While the Sonata sat on stage next to its less attractive Venue sibling at their New York Auto Show debut on Wednesday, Brian Smith, chief operating officer of Hyundai Motor America, said Hyundai’s “just getting started” with the new Sonata. In his quick rundown of what that includes, he answered the looming question of whether a Sonata would get Hyundai’s new N performance badge.
As it turns out, it will—along with other variants.
“There will be an all-new hybrid coming next year,” Smith said. “Not too long after that, we’ll introduce the next model in our N line—a high-performance, turbocharged Sonata with over 275 horsepower.” A Hyundai spokesperson later told Autoblog that the car would probably get “a lot more” power than that.

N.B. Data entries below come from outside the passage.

# A fitted model's guesses for known or invented materials (not calculations)

According to ML-r²SCAN+rVV10, Ca4SeSO2 [P-1] has a formation energy of -2.7 eV/atom.
According to ML-HSE06 + spin-orbit coupling, the InP/In$_{0.5625}$Ga$_{0.4375}$As heterojunction, coherently strained to (001)-oriented In$_{0.5}$Ga$_{0.5}$As (remark: this method failed a lab check) has a hole barrier from the first layer into the second of -0.4 eV.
At the ML-DFT (r2SCAN) level, Ti$_{5}$Mn$_{4}$Au in P4/mmm shows a logarithmic volume derivative of the magnetic moment of 5.41.
According to ML-hybrid DFT (HSE06), Li$_{24}$TaAs$_{7}$O$_{32}$ in R3m has a predicted band gap including spin-orbit coupling of 5.41 eV.
At the ML-r2SCAN+rVV10 level, GeS$_{2}$ in Pnma shows an energy separation to the next conduction band of 0.03 eV.
At the ML-r2SCAN+rVV10 shifted to the HSE06 gap level, C$_{9}$H$_{17}$NO$_{2}$ in P$\bar{1}$ shows an optical constant n at 589 nm of 1.60.
According to ML-DFT (r2SCAN), Na4Np3TaAs8 in R-3m has a charge-current spin polarization P$_{j}$ of 17 %.
According to ML-DFT (r2SCAN), Tm$_{2}$TeGa in P2$_{1}$/m has a bulk modulus of 69 GPa.
At the ML-hybrid DFT (HSE06) level, ScCoO$_{2}$ in R$\bar{3}$m shows a predicted E$_{g}$^dir of 1.78 eV.
According to ML-r2SCAN+rVV10, Ca$_{2}$AsBi$_{4}$ in I4/mmm has a reflectivity for light of wavelength 550 nm of 71.9 %.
Within ML-DFT-HSE06, Cl_O in Ge2 O6 Ti1 (space group C2/c, monoclinic) (remark: further charges may be stable) is found to have a charge-state transition level (0/+1) referenced to the VBM of 3.99 eV.
Fe1 Mo2 V3 (space group P4/mmm, tetragonal) was studied in ML-DFT-r2SCAN, where its plasma energy equals 4.77 eV.
the Pt1 Ta3 (010) surface (space group Pnma, orthorhombic) was studied in ML-DFT-r2SCAN, where its surface energy σ equals 2.74 J/m².
single-layer HfSe2 contacted by Cu (100) was studied in ML-r2SCAN+rVV10, where its unrelaxed work of adhesion equals 0.94 J/m².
Within ML-r2SCAN and r2SCAN+rVV10, monoclinic Ga(OH)2Cl·2H2O (No. 15) is found to have a static dielectric constant κ of 5.25.

Within ML-r2SCAN+U, with HSE06's ε∞, monoclinic Ti3Fe2Te3O12 (No. 15) is found to have a static dielectric constant κ of 16.7.

triclinic Sr12Ti9Al2Ge5O43 (No. 2) was studied in ML-DFT-r2SCAN, where its static dielectric constant κ equals 65.1.

triclinic In2CrTeO8 (No. 1) was studied in ML-DFT-r2SCAN, where its static dielectric constant κ equals 17.1.

Gd3Au5Se12 (I-43m) was studied in ML-r2SCAN and HSE06, where its static dielectric constant κ equals 16.2.

Within ML-DFT-r2SCAN, monoclinic Ba6Bi2Al4O15 (No. 5) is found to have a static dielectric constant κ of 19.4.

orthorhombic dimagnesium silicate (No. 62) was studied in ML-DFT-r2SCAN, where its static dielectric constant κ equals 6.9.

Within ML-r2SCAN+U and HSE06, SrCoNbO5 (C2/c) is found to have a static dielectric constant κ of 46.8.

hexagonal ScKSe2 (No. 194) was studied in ML-DFT-r2SCAN, where its static dielectric constant κ equals 13.4.

Within ML-r2SCAN+U, with HSE06's ε∞, monoclinic NbMoO5 (No. 8) is found to have a static dielectric constant κ of 27.4.

GaTaF6 (R-3) was studied in ML-DFT-r2SCAN, where its static dielectric constant κ equals 14.2.

Within ML-DFT-HSE06, monoclinic SbON (No. 14) is found to have a static dielectric constant κ of 11.1.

Estimates, from a fitted model

# ML-estimated bandgap [eV]; ML-estimated atomic volume [Å³]
Cu₃NbS₃.₈₄Se₀.₁₆ | 2.55 20.4
Ba₃AsS₄Br | 2.83 29.5
monoclinic GaBi₃Sn₂Se₈ [C2/m] | 0.64 27.3
SrTa2Cu3O9 | 2.11 11.69
Rb₂HfCl₆ | 5.25 29.1
FeAs₂S₄ | 1.22 20.5
Cu₂S₃As | 1.31 18.85
CsSc(SO₃)₂ | 5.46 16.54
Mg3Ga3N5 | 3.25 11.71
Tl₂S₃ | 1.67 25.8
Cu₇GeSe₅Br | 1.32 19.36
K₂Sn(AgS₂)₂ | 2.55 25.8
CaCr₄FeO₈ | 2.34 10.63
PrCeSe₃ | 1.14 26.8
Y₀.₂Sm₀.₈H₃ | 2.41 10.33
CoZr₂(SN)₂ | 1.27 15.13
CuLaS3 | 1.42 20.4
cubic K₂LiYCl₆ [Fm3̄m] | 7.04 26.5
Rb₂Mo₂Se₂S₁₁ | 1.79 25.4
Sr₂As₀.₀₈N₀.₉₂I | 2.14 27.4
Na₀.₀₅Li₁.₉₅Yb₅B₃O₁₃ | 4.03 11.00
SrNb₂V₁.₈As₀.₂O₁₁ | 2.19 14.50
orthorhombic Cu₀.₉Mg₀.₁SnO₃ [Pnma] | 2.45 10.85
Rb₁₂NbPb₃I₅Br₁₈ | 2.61 40.3
Rb₀.₉₅Na₀.₀₅SbO₂ | 2.98 20.9
Tb₄Se₃S₄ | 1.47 23.2
NaIrO2 | 1.86 11.10
Ag6P0.5Sb0.5S5Cl [F-43m] | 1.81 21.5
orthorhombic K₃AsS₄ [Cccm] | 3.09 28.1
SnAg0.03Te0.97 [Fm-3m] | 0.24 31.5
Ba₂.₄Sr₀.₆Ti₃B₂O₁₂ | 3.46 12.63
La₂FeCoHgO₇ | 1.56 13.01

The logo that popped up behind Smith during the presentation was the one for Hyundai’s N Line instead of its N badge, which is an important distinction—the N Line is a step between regular models and N trims, like an ST or an Si badge, with sporty looks and performance tweaks. The 2019 Hyundai Elantra GT N Line gets 201 HP from a 1.6-liter turbo and 18-inch wheels compared to the regular Elantra GT’s non-turbo, 161-HP engine and 17-inch wheels, for example.
The regular Elantra GT also only comes with an automatic transmission, while the N Line has a standard six-speed manual and an optional seven-speed dual-clutch transmission. Is there hope for the Sonata, which comes with an eight-speed automatic only in 2020? Perhaps.
The regular 2020 Sonata that was on stage with new looks and an on-sale date of October will come with 191 HP and 181 lb-ft of torque, which is up from the 2019 car’s standard 185 HP and 178 lb-ft. A Sonata N Line with 275 HP would have 84 more horsepower than that but only 30 more than the 2.0-liter turbo Hyundai offers on the top 2019 trim, which starts at about $32,000.
If the N Line comes with more, well, the more the better.
If not, it’s still nice to see automakers keep sedans—and sport sedans—coming in the age of performance crossovers and SUVs. We need choices, after all, and if a turbocharged Sonata N Line is a choice, it’s not a bad one at all.